DR Congo's Tshisekedi 'in full control of new government'

Felix Tshisekedi (R) has grabbed the levers of power from his predecessor Joseph Kabila in recent months. [AFP]

Felix Tshisekedi, president of the DR Congo, is in full control of a new government unveiled Monday after a four-month power struggle with predecessor Joseph Kabila, an official announcement indicated.

The president had in February named the head of state-owned mining giant Gecamines, Jean-Michel Sama Lukonde Kyenge, as prime minister.

Sama Lukonde succeeded Sylvestre Ilunga Ilunkamba, who was forced out after a coalition between supporters of Tshisekedi and Kabila broke down.

The new government dubbed the "Sacred Union of the Nation" counts 57 members including 14 women, according to a presidential decree read out over state broadcaster RTNC by the presidential spokesman, Kasongo Mwema.

Sama Lukonde said the new team's priorities would include security, infrastructure and electoral reform in the poor but resource-rich country.

"The size of the government has been reduced, women's and young people's participation has been taken into account.
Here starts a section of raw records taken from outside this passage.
Calculated properties

| Crystal | Symmetry | Method | Remark | Mixing enthalpy with respect to I222 BaAg2VS4 and I222 BaCu2VS4 [meV per atom] |
|---|---|---|---|---|
| BaCuAgVS4 | C2 | r2SCAN meta-GGA | doubtful: the cell and its end members may not have kept one structure | 0.611 |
DFT results

formula, symmetry, functional, density of states N(E) averaged over approximately EF ± 0.2 eV [states/eV per atom], highest spin moment of any atom [μ_B], maximum absolute m_orb over all atomic sites [μ_B]
Ni7Au2, #162, PBEsol+SOC, 1.703, 0.600, 0.053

DFT results

| Formula | System | Method | Net spin moment (charge -1) [μB] |
|---|---|---|---|
| monoclinic hafnium dioxide | Li(i)–Ba(Hf) pair | hybrid DFT (HSE06) | 0 |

Principles of representation and inclusivity have been upheld," he added.

But the challenges are huge for the government of sub-Saharan Africa's largest country by area, with repeated massacres of civilians in the restive East, intractable corruption and tax income dwarfed by massive expenditures -- currently shored up by the country's partners.
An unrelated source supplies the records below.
Simulation summary

trigonal Co<sub>7</sub>Pd<sub>2</sub>Ni in P3m1 / DFT-PBEsol / unit cell dimension a 2.547 angstrom / lattice parameter c 20.31 angstrom
orthorhombic TiMo<sub>2</sub>TaSi<sub>4</sub> in Pmm2, V<sub>Si</sub><sup>0</sup> defect (next to 4 Mo, 6 Si, 1 Ta and 1 Ti), 32-atom host supercell, chemical potentials taken from the elemental phases / rSCAN (remark: doubtful: it includes the strain energy of another functional's geometry) / defect formation enthalpy ΔH<sub>f</sub> 1.92 eV
rhombohedral LaBiRu<sub>2</sub>O<sub>6</sub> in R3 / DFT-HSE06 (remark: doubtful: the average over energy may be far from the value at the Fermi level itself, and can even change the other way) / average DOS within approximately ±0.4 eV of the Fermi level 0.463 states/eV per atom
tetragonal titanium(II) telluride in P4/nmm, Ti<sub>i</sub><sup>0</sup> defect, 32-atom supercell / rVV10 / average DOS within approximately ±0.4 eV of the Fermi level 0.925 states/eV per atom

DFT results

orthorhombic Hf2W2N3 (Imm2, #44), biaxial ε_∥ = -3%, (010) plane; MACE-MPA-0 (machine-learned potential); cell volume per atom: 12 Å³ per atom
Fe3Co2Al3 (R3m), at 6 GPa; PBEsol; density of states within about 0.2 eV of the Fermi energy: 0.654 states/eV per atom; spin polarization around the Fermi energy: 38.05 %; maximum spin magnetic moment on a single atom: 2.348 μB
BaSc2FeO6 (R-3); WC; magnetization M: 0.2 μ_B/atom
TiFe4Ir (F-43m), -1.2% uniaxial strain along [001]; PBEsol; cell volume per atom: 12 Å³ per atom
orthorhombic Ba2CuP2 (Cmc21, #36); HSE06; calculated bandgap: 0.0 eV
CdSn4Se5 (I4/m), +1.5% biaxial strain in the (001) plane; PBEsol; cell volume per atom: 26 Å³ per atom
rhombohedral Na3Ag3As2 (R-3m, #166); B1WC; calculated bandgap: 1.0 eV
tetragonal Cs2ZrClBr5 (I4mm, #107); r²SCAN; isotropic shear modulus μ (Hill approximation): 6.31 GPa; Young's modulus (Voigt–Reuss–Hill average): 15.98 GPa; C11: 20.77 GPa; C12: 5.13 GPa; C13: 8.31 GPa
α-BaZrP2O8 (C2/m); r²SCAN; calculated minimum vertical band gap: 4.994 eV
tetragonal Nb5Mo (P4/mmm, #123), +1.8% [001]/[110] shear strain; MACE-MPA-0 (machine-learned potential); strain energy E_s: -0.060 meV atom⁻¹; σ_shear: -0.049 GPa
cubic TaFe2 (Fd-3m, #227); rMS-RPBEl; magnetization M: 0.9 μ_B/atom
K2LaNb5O15 (P4/mbm), -1.2% biaxial strain in the (001) plane; r²SCAN; lattice constant a: 12.47 Å; c-axis lattice parameter: 3.939 Å; volumetric mass density: 4.995 g/cm3; avg. NN distance r_NN: 2.047 Å; shortest center-to-vertex distance in the O coordination polyhedron: 1.888 Å; longest O–neighbour distance in the first coordination sphere: 2.032 Å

While members of Tshisekedi's inner circle have been given the defence, interior, finance and education portfolios, figures from the anti-Kabila opposition have been named to key posts, including environment minister and deputy prime minister Eve Bazaiba of the Movement for the Liberation of the Congo (MLC).

The new foreign minister is Christophe Lutundula, close to Moise Katumbi, a former governor of Katanga province who himself attempted to challenge Kabila in a 2018 election.

DR Congo's leadership crisis arose from elections in December that year that led to the first peaceful transition of power in the former Belgian colony's history.

Tshisekedi, the son of a veteran opposition leader, was declared the winner but was forced into a governing coalition with Kabila supporters who at the time wielded a huge majority in parliament.

Tensions boiled over last year when Tshisekedi declared that power-sharing was blocking his agenda for reform, vowing to seek a new majority in parliament.

In a series of moves, he won over many Kabila legislators, gaining the perceived support of almost 400 out of 500 members of the National Assembly.

The new majority enabled him to force out Ilunga as well as the pro-Kabila speakers of both houses of parliament.

With backing from both the US and European Union, Tshisekedi, 57, has a free hand to work on his priorities of slashing corruption and the poverty that affects two-thirds of Congolese, as well as pacifying the more than 100 armed militias plaguing the country's east.